I performed some repairs on an old "merry tiller" rotor-tiller today.
The main job was building up the outer tines which were worn down by many years of tilling. I layered on a bunch of 3/32" E70S6 rods using TIG with a good number of passes. The leading edges of the tines were worn into a tapered shape which was especially bad news on the outermost tines, because when they hit rocks on the side of the trench being tilled, the worn tines would thrust sideway on the rock and toss the tiller sideways. The "sharp" tine leading edge shape grabs and flips the rocks out much better.

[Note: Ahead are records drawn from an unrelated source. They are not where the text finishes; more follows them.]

Simulation summary

r2SCAN run on ScInGe (Cmcm) finished: lightness (L*) = 80, a* = -1, b* value = -1, chroma in the CIE L*a*b* colour space = 2
r2SCAN run on Y₂PdZn₇ intermetallic (P4̄m2) finished: lightness (L*) = 84, a* = 1, b* value = 24, chroma in the CIE L*a*b* colour space = 24
r²SCAN+rVV10 run on PmTbIn2Te4 (P2/m) finished: lightness (L*) = 70, a* = 0.00, b* value = -9, chroma in the CIE L*a*b* colour space = 9
r2SCAN run on Sr₂Cu₄InGe₃ (strontium copper indium germanide) (P4̄m2) finished: lightness (L*) = 79, a* = 0.00, b* value = 24, chroma in the CIE L*a*b* colour space = 24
First-principles data

[r²SCAN] SrMgRh (space group I4/mmm): unscreened plasma energy of the conduction electrons = 3.41 eV, lowest of the three principal unscreened plasma energies = 2.75 eV, energy of the lowest-lying plasmon = 6.54 eV, localized surface plasmon resonance quality factor −ε1/ε2 at 633 nm = 0.36, absorptance averaged over the solar spectrum in the opaque limit = 42 %, visible light transmission (VLT) through a 10 nm film = 39 %
[r²SCAN] La3CoAg (space group C2/m): unscreened plasma energy of the conduction electrons = 2.13 eV, lowest of the three principal unscreened plasma energies = 1.88 eV, energy of the lowest-lying plasmon = 9.96 eV, localized surface plasmon resonance quality factor −ε1/ε2 at 633 nm = 0.27, absorptance averaged over the solar spectrum in the opaque limit = 38 %, visible light transmission (VLT) through a 10 nm film = 23 %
Calculated properties

InAl4P5 [R3m], -3% uniaxial strain along [0001] | SCAN | calculated band gap E_g: 1.45 eV
tungsten disulfide (WS2) [Fd-3m, cubic], in the SnS2 lattice | HSE06 | calculated band gap E_g: 0.00 eV [experiment: unstrained WS2 (P63/mmc): band gap = 1.35 eV (indirect, bulk)]
wurtzite Si0.5Ge0.5 [P63mc, hexagonal], +2.4% uniaxial strain parallel to [11-20] | WC | calculated band gap E_g: 0.00 eV [experiment: Si0.5Ge0.5 (alloy, amorphous): optical gap = 1.45 eV (film, hydrogenated a-Si,Ge:H, about 50 at.% Ge, glow discharge, Tauc plot)]
cubic palladium diselenide | HSE06 | calculated band gap E_g: 0.00 eV [experiment: PdSe2 (distorted pyrite-type orthorhombic, Pbca): band gap = 0.4 eV]
AgI [Fm-3m] | PBE+rVV10L | calculated band gap E_g: 0.60 eV [experiment: AgI (cubic): band gap = 2.8 eV]
6H-SiC [P63mc], started as P63mc (form 2) | PBE+D3(BJ) | calculated band gap E_g: 2.01 eV [experiment: band gap = 2.86 eV (6H, 300 K)]
CdClMgP [Pmm2, orthorhombic] | HSE06 | calculated band gap E_g: 2.29 eV
Hg3Se2Te [P-3m1, trigonal] | SCAN | calculated band gap E_g: 0.00 eV
Co3Fe2Ni [Cm, monoclinic], (100) in-plane biaxial strain of +0.75% | PBE | calculated band gap E_g: 0.00 eV
ordered InP0.6As0.4 [Cm, monoclinic], -0.5% uniaxial strain parallel to [001] | PBE (remark: doubtful: the gap is so narrow that the bands may be crossed or inverted) | calculated band gap E_g: 0.03 eV [experiment: InP0.6As0.4 (alloy, F-43m): band gap = 0.93 eV (film, 4 K, photoluminescence)]
CaCdI4 [C2/m, monoclinic] | LDA | calculated band gap E_g: 2.13 eV
C8PbSi7 [P3m1, trigonal] | HSE06@PBE | calculated band gap E_g: 1.04 eV
K2PdC2 [P-3m1] | PBEsol | calculated band gap E_g: 1.32 eV [experiment: optical gap = 2.55 eV (at the absorption edge's inflection point, at an unstated temperature, by diffuse reflectance, on a powder)]
Al4BN6Sc [P3m1, trigonal], at 1.5 GPa | HSEsol | calculated band gap E_g: 3.54 eV
hcp Mg [P63/mmc], at 2 GPa | RPBE+D3 | calculated band gap E_g: 0.00 eV [experiment: Mg (P63/mmc) at ambient pressure: band gap = 0 eV (a metal, no gap)]
indium oxide (In2O3) [P3121, trigonal], (11-20) in-plane biaxial strain of -0.5% | PBE0@PBE | calculated band gap E_g: 2.19 eV [experiment: unstrained In2O3 (cubic bixbyite, Ia-3): band gap = 2.9 eV (indirect)]
ordered Ge1.5Si1.5N4 [C2, monoclinic], (001) in-plane biaxial strain of -1.5% | HSE06@PBE | calculated band gap E_g: 4.61 eV
NbW7 [Im-3m], on the lattice of NbAg7 | LDA (VWN) | calculated band gap E_g: 0.00 eV
2H-tungsten ditelluride | GW (G₀W₀@PBE) | calculated band gap E_g: 1.10 eV [experiment: WTe2 (1T', 6-layer polytype): band gap = 0.06 eV (quantum spin Hall monolayer on bilayer graphene/6H-SiC, ARPES)]
As7Ga5In2 [R3m, rhombohedral] | PBE | calculated band gap E_g: 0.00 eV
Cu3In3TiV [P4mm, tetragonal] | PBE | calculated band gap E_g: 0.00 eV
double perovskite La2MgO6Ti, +3% uniaxial strain parallel to [100] | HSE06 | calculated band gap E_g: 4.68 eV
ramsdellite manganese dioxide, +3% equibiaxial strain in (001), other strain components zero | PBE | calculated band gap E_g: 0.87 eV [experiment: unstrained MnO2 (β): band gap = 0.26 eV (thermal gap from intrinsic conduction, intrinsic conductivity vs temperature)]
As2TiW [Imm2, orthorhombic], (010) in-plane biaxial strain of -0.5% | PBEsol | calculated band gap E_g: 0.00 eV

Calculated properties

compound; system; theory; remark; result
pair of neutral Sr and W atoms in vacuum; lowest electronic state found, head-on collision, vs. center-of-mass energy; scalar-relativistic Hartree-Fock; not checked against measurements; "distance of closest approach at 300 eV 0.946 angstrom; distance of closest approach at 1000 eV 0.696 angstrom; distance of closest approach at 3000 eV 0.513 angstrom"
an isolated pair of neutral Ar and W atoms; lowest electronic state found, head-on collision, by centre-of-mass energy; scalar-relativistic r²SCAN; "not checked against measurements; lacks spin-orbit coupling, which matters here"; "distance of closest approach at 1 eV 2.321 angstrom; distance of closest approach at 3 eV 1.996 angstrom; distance of closest approach at 10 eV 1.660 angstrom; distance of closest approach at 30 eV 1.383 angstrom; distance of closest approach at 100 eV 1.083 angstrom"
an isolated pair of neutral Si and Bi atoms; lowest electronic state found, head-on collision, by centre-of-mass energy; scalar-relativistic Hartree-Fock; "not checked against measurements; lacks spin-orbit coupling, which matters here"; "distance of closest approach at 1 eV 2.065 angstrom; distance of closest approach at 3 eV 1.909 angstrom; distance of closest approach at 10 eV 1.668 angstrom; distance of closest approach at 30 eV 1.403 angstrom; distance of closest approach at 100 eV 1.094 angstrom"
pair of neutral Mg and S atoms in vacuum; lowest electronic state found, head-on collision, vs. center-of-mass energy; scalar-relativistic ωB97M-V; not checked against measurements; "distance of closest approach at 1 eV 1.676 angstrom; distance of closest approach at 3 eV 1.587 angstrom; distance of closest approach at 10 eV 1.400 angstrom; distance of closest approach at 30 eV 1.137 angstrom; distance of closest approach at 100 eV 0.825 angstrom; distance of closest approach at 300 eV 0.602 angstrom"
pair of neutral Na and Ba atoms in vacuum; lowest electronic state found, head-on collision, vs. center-of-mass energy; scalar-relativistic CCSD(T); not checked against measurements; "distance of closest approach at 10 eV 1.754 angstrom; distance of closest approach at 30 eV 1.393 angstrom; distance of closest approach at 100 eV 1.024 angstrom; distance of closest approach at 300 eV 0.771 angstrom; distance of closest approach at 1000 eV 0.527 angstrom; distance of closest approach at 3000 eV 0.3521 angstrom"
pair of neutral Na and Cr atoms in vacuum; lowest electronic state found, head-on collision, vs. center-of-mass energy; scalar-relativistic r²SCAN; not checked against measurements; "distance of closest approach at 1 eV 2.006 angstrom; distance of closest approach at 3 eV 1.742 angstrom; distance of closest approach at 10 eV 1.419 angstrom; distance of closest approach at 30 eV 1.153 angstrom; distance of closest approach at 100 eV 0.865 angstrom; distance of closest approach at 300 eV 0.609 angstrom"
isolated neutral Sc–Sc diatomic system; lowest electronic state found, head-on collision, vs. center-of-mass energy; scalar-relativistic LDA; not checked against measurements; "distance of closest approach at 1 eV 1.666 angstrom; distance of closest approach at 3 eV 1.582 angstrom; distance of closest approach at 10 eV 1.418 angstrom; distance of closest approach at 30 eV 1.203 angstrom; distance of closest approach at 100 eV 0.930 angstrom; distance of closest approach at 300 eV 0.708 angstrom"
pair of neutral V and Br atoms in vacuum; lowest electronic state found, head-on collision, vs. center-of-mass energy; scalar-relativistic CCSD(T); not checked against measurements; "distance of closest approach at 30 eV 1.309 angstrom; distance of closest approach at 100 eV 1.036 angstrom; distance of closest approach at 300 eV 0.796 angstrom; distance of closest approach at 1000 eV 0.550 angstrom"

One thing that I figured out that was kind of fun, was using the filler rod and surface tension between it and the molten puddle, to "persuade" the puddle into a certain position (such as, holding it up against gravity) to control its position as it freezes and to control the shape of the solidified material.
I also repaired a frayed stainless steel clutch actuating cable. I welded on a solid "loop" of 309L stainless onto it.
I just used the torch switch to control heat for this, so I could do the repair easily with the tiller resting on the ground. I think it's pretty good evidence that you can control TIG heat with just a torch mounted on-off switch pretty darned well. I dial in a little bit of downslope (maybe about 2 seconds) which makes the heat react a little more slowly to the switch, then toggle the switch repeatedly on/off while welding to control the heat. It works quite well.
Since I was welding outside in light-moderate winds, I used my "big" #8 gas lens cup and didn't stick the tungsten out very much, and about 12 cfh. Worked well for not fighting the wind too badly. I sapped about 150 psi off Argon bottle doing this though.